Earlier we determined that s k has this definition:

   (\g x -> x)

That is, it is a function that takes two arguments and returns the second.

Therefore, this:

   (s k) x (g x)

Contracts to this:

   (g x)

And this:

   (\g x -> (s k) x (g x))

contracts to this:

   (\g x -> g x)

Okay, now we have figured out s (s k).

   s (s k)  :: ((t1 -> t2) -> t1) -> (t1 -> t2) -> t1 
   s (s k)  =  (\g x -> g x)

Lastly, compare the type signature of s (s k) with the type signature of this function:

   p = (\g x -> g x)

The type of p is:

   p :: (t1 -> t) -> t1 -> t

p and s (s k) have the same definition (\g x -> g x) so why do they have different type signatures?

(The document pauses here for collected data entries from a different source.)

Relaxed structures from a DFT study of C on Si's site next to interstitial H in SiC (P63mc)

They can include metastable forms and reference structures, such as a clean host or a free molecule. Learned potentials proposed many of the starting structures, and made any amorphous part.

A periodic cell (C201HSi199, charge +1), relaxed in HSE06:
401
Lattice="15.3642 0 0 -7.6821 13.3058 0 0 0 20.1129" pbc="T T T"
Si 4.604 2.647 0.017
Si -1.534 2.66 0
Si 1.545 2.651 0.011
Si 7.686 2.657 -0.001
Si 0.006 5.315 -0.001
Si 3.077 5.317 0.001
Si 6.145 5.319 0.005
Si 9.22 5.322 0
Si -4.603 7.983 -0.001
Si 4.614 7.981 -0.001
Si 7.685 7.986 0.005
Si 6.152 10.644 0.001
Si -6.136 10.657 0.017
Si -7.669 13.304 0.011
Si -4.591 13.295 -0.001
Si 4.619 13.304 -0.001
C 0.023 0.003 1.912
C 12.307 0 1.888
C 1.545 2.64 1.912
C 4.591 2.633 1.929
C -1.538 2.662 1.888
C 7.682 2.655 1.888
C 10.756 2.661 1.885
C -3.072 5.322 1.885
C 0.008 5.309 1.888
C 3.077 5.312 1.89
C 6.142 5.314 1.895
C 9.218 5.323 1.888
C -4.604 7.987 1.888
C -1.524 7.966 1.878
C 1.546 7.974 1.884
C 4.616 7.98 1.887
C 7.687 7.991 1.895
C -3.049 10.615 1.857
C 0.018 10.635 1.878
C 3.086 10.641 1.884
C 6.157 10.647 1.89
C -6.131 10.675 1.929
C -4.566 13.281 1.899
C -1.499 13.3 1.857
C 1.558 13.304 1.878
Si -0.011 1.781 2.521
Si 6.151 1.757 2.514
Si 9.222 1.77 2.511
Si 12.29 1.775 2.514
Si -1.538 4.437 2.514
Si 1.544 4.423 2.515
Si 4.605 4.419 2.523
Si 7.683 4.431 2.515
Si 10.755 4.436 2.513
Si -3.067 7.095 2.511
Si 0.012 7.083 2.511
Si 3.081 7.089 2.514
Si 6.15 7.094 2.517
Si 9.223 7.098 2.514
Si -1.512 9.735 2.5
Si 1.553 9.748 2.51
Si -4.592 9.761 2.514
Si 4.62 9.754 2.514
Si 7.694 9.769 2.523
Si -3.003 12.379 2.463
Si 0.032 12.409 2.5
Si 3.09 12.415 2.511
Si 6.16 12.419 2.515
Si 3.055 1.713 2.554
Si -6.102 12.465 2.554
C -2.849 12.29 4.312
C 6.135 1.749 4.407
C -0.034 1.794 4.417
C 9.214 1.771 4.405
C 12.281 1.777 4.408
C -1.544 4.444 4.408
C 1.546 4.413 4.41
C 4.587 4.384 4.414
C 7.678 4.43 4.407
C 10.75 4.438 4.406
C -3.072 7.103 4.405
C 0.018 7.074 4.404
C 3.084 7.083 4.407
C 6.151 7.093 4.409
C 9.221 7.103 4.407
C -1.491 9.712 4.394
C 1.56 9.744 4.402
C -4.592 9.78 4.407
C 4.627 9.755 4.407
C 7.715 9.803 4.414
C 0.062 12.403 4.394
C 3.101 12.414 4.404
C 6.17 12.421 4.41
C 2.987 1.566 4.533
C -6.009 12.597 4.533
H -3.731 12.799 4.665
Si 12.298 0.006 5.032
Si 7.675 2.657 5.026
Si 10.744 2.666 5.029
Si 13.795 2.68 5.036
Si -0.002 5.313 5.032
Si 3.076 5.312 5.035
Si 6.139 5.306 5.03
Si 9.214 5.325 5.028
Si 12.282 5.33 5.029
Si -4.609 7.992 5.026
Si -1.518 7.96 5.025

The reason that s (s k) has a different type signature than p is that there are no constraints on p. We saw that the s in (s k) is constrained to be consistent with the type signature of k, and the first s in s (s k) is constrained to be consistent with the type signature of (s k). So, the type signature of s (s k) is constrained due to its argument. Even though p and s (s k) have the same definition the constraints on g and x differ.